Moving forward as an investor
In my previous post titled Mistakes of a Fledgling Investor, I outlined the investment mistakes I made in my earlier investments. After realizing those mistakes, I went on a quest for knowledge. I realized that I still had so much to learn on how to invest and protect my capital.
Seed capital is a measure of life; it is the amount of time taken to generate it.
I discovered the tips I outline below during my quest for more investment knowledge.
Define your goal: Investing needs to be directed and targeted. It would be best to define your goal, why you are investing, and the timeline to achieve that goal. Is it to be financially free? Is it to pay your children’s tuition fees? Is it to buy a house? Knowing the reason behind your investment would determine the types of investment that you do. Also, the timeline would help you determine how much risk you should take.

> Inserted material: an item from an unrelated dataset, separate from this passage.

We ran transition-state theory on RPBE//r2SCAN+rVV10 on the reaction SiH4(g) + Cl* → H* + SiH3Cl(g) (exchange with a surface group; the two bonds swap partners) at a surface Si atom on Cl-passivated Si(001)-(2×1) (lateral cell area of 2.36 nm²) (remark: not checked against measurements) and found that its log10 of the rate of crossing the barrier in s⁻¹ (from the gas at 1 Torr, per free site, 400 °C) is -13.5, its log10 of the rate of crossing the barrier in s⁻¹ (from the gas at 1 Torr, per free site, 600 °C) is -9.7, its log10 of the rate of crossing the barrier in s⁻¹ (from the gas at 1 Torr, per free site, 800 °C) is -7.2 and its log10 of the rate of crossing the barrier in s⁻¹ (from the gas at 1 Torr, per free site, 1000 °C) is -5.5.

When the etch step (*O)3Si(OH) + HF(g) → (*O)3SiF + H2O(g) (HF replacing OH) on α-quartz SiO2(10-10) with 7.6 vicinal silanols per nm² (1.31 nm² cell) is calculated with transition-state theory on rev-vdW-DF2//r2SCAN+rVV10 (remark: r2SCAN+rVV10 missed its lab check on barriers), the log10 of the rate of crossing the barrier in s⁻¹ (from the gas at 1 Torr, per free site, 25 °C) is -7.2, the log10 of the rate of crossing the barrier in s⁻¹ (from the gas at 1 Torr, per free site, 250 °C) is -3.2, the log10 of the rate of crossing the barrier in s⁻¹ (from the gas at 1 Torr, per free site, 600 °C) is -1.0, the log10 of the rate constant of crossing the barrier in s⁻¹ (from the adsorbed state, 25 °C) is -6.8, the log10 of the rate constant of crossing the barrier in s⁻¹ (from the adsorbed state, 250 °C) is 1.4 and the log10 of the rate constant of crossing the barrier in s⁻¹ (from the adsorbed state, 600 °C) is 5.8.

We ran transition-state theory on RPBE//r2SCAN+rVV10 on the reaction SiH2Cl2(g) → SiHCl2* + H* (dissociative adsorption) at neighbouring atoms of two dimers in one row (bare Ge and bare Ge) on bare germanium (001) wafer surface, 2×1 reconstructed (lateral cell area of 2.56 nm²) (remark: r2SCAN+rVV10 missed its lab check on barriers) and found that its log10 of the rate of crossing the barrier in s⁻¹ (from the gas at 1 Torr, per free site, 300 °C) is -5.1, its log10 of the rate of crossing the barrier in s⁻¹ (from the gas at 1 Torr, per free site, 400 °C) is -4.2 and its log10 of the rate of crossing the barrier in s⁻¹ (from the gas at 1 Torr, per free site, 500 °C) is -3.5.

We ran transition-state theory on HSE06-D3(BJ)//r2SCAN+rVV10 on the etch step (*Ge)2(*GeH)Si(OH) + H2O(g) → (*Ge)2Si(OH)2 + *GeH2 (H2O breaking the Si-Ge dimer bond) on Si0.5Ge0.5(100)-(2×1):H (one H per dimer atom) (at the silicon atom that originally has one 1.66 Å Si-O bond and 2.39, 2.39 and 2.46 Å Si-Ge bonds, losing the 2.46 Å bond, 1.22 nm² per cell) (remark: r2SCAN+rVV10 missed its lab check on barriers; one random arrangement of the alloy) and found that its log10 of the rate of crossing the barrier in s⁻¹ (from the gas at 1 Torr, per free site, 25 °C) is -11.7, its log10 of the rate of crossing the barrier in s⁻¹ (from the gas at 1 Torr, per free site, 250 °C) is -5.8, its log10 of the rate of crossing the barrier in s⁻¹ (from the gas at 1 Torr, per free site, 600 °C) is -2.5, its log10 of the rate constant of crossing the barrier in s⁻¹ (from the adsorbed state, 25 °C) is -8.3, its log10 of the rate constant of crossing the barrier in s⁻¹ (from the adsorbed state, 250 °C) is 0.4 and its log10 of the rate constant of crossing the barrier in s⁻¹ (from the adsorbed state, 600 °C) is 5.0.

Determine your risk appetite: This point is essential because your investment should not affect your peace of mind! Your investment should not keep you awake all night worrying. Therefore, understand if you are a high risk-taker or medium risk-taker, or even low-risk taker. There are investment options for all these categories, and one category is not better than another. You can achieve your goal in each category, but the timeline might be different. To balance your risk, you could decide on a percentage system, i.e., invest 50% of your capital in low-risk, 30% in medium-risk, and 20% in high-risk. Based on your goals and timeline, you can re-adjust the percentages.
Due Diligence: This is a powerful lesson I learned on my quest. Due diligence means investigating the investment opportunity. Investigating the opportunity would include researching the business, researching the business founder/management and their reputation, the market forces that would affect the company, the volatility of the market that the business services, researching about the risk of the investment opportunity many more. Taking time to perform your due diligence or employing a lawyer to perform it is essential. Take every investment opportunity at face value (even if your closest companion proposed it), be skeptical, and do your due diligence so you can make an informed decision.

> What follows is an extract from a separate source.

Computed values

melt-quenched amorphous CH (atomic ratio C:H = 78:22, density 1.914 g/cm³) was studied in r²SCAN+rVV10 (remark: a learned potential made the glass; this method failed its lab check; its conductivities tend to be low), where its thermal conductivity (Allen-Feldman, 300 K) equals 1.35 W/(m·K) and its thermal diffusivity coefficient at 300 K equals 0.803 mm²/s.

Without due diligence, you are not investing; you are gambling!
Start small: Whenever there is a possibility to invest a little at first in an opportunity, always take it. Do not invest considerable capital in a new opportunity too soon. Take your time, test the process, test the people. This lesson does not replace due diligence; it just gives you time to validate the results you found while doing your due diligence and reducing the risk.
Diversify: In every investment opportunity, there is a measure of risk; therefore, since your capital is valuable, it is wise to spread it over several investments. Please do not put all your eggs in one basket as the adage goes but instead spread it into different baskets. Do not spread your capital too thin, though. The more investment opportunities you invest in, the more time you need to dedicate to due diligence and monitoring. Spread your capital but only to the number of investment opportunities that you can manage.
Learn from others: Investing does not have to be a lonely activity. Find people around you that have achieved what you wish to achieve as an investor. Learn how they did it, pay them for the knowledge if necessary (we tend to value what we paid for). Take courses, learn how people from different countries did it. Implement their ideas, grow, and then grow some more.
I began to apply the tips I outlined above as soon as I learned it, and it has uncovered hidden traps that I would not have found a year ago in some investment opportunities that I found. Investing is not gambling, and it is not for some class of people. Following the due process will increase your chances of success. Good luck on your journey.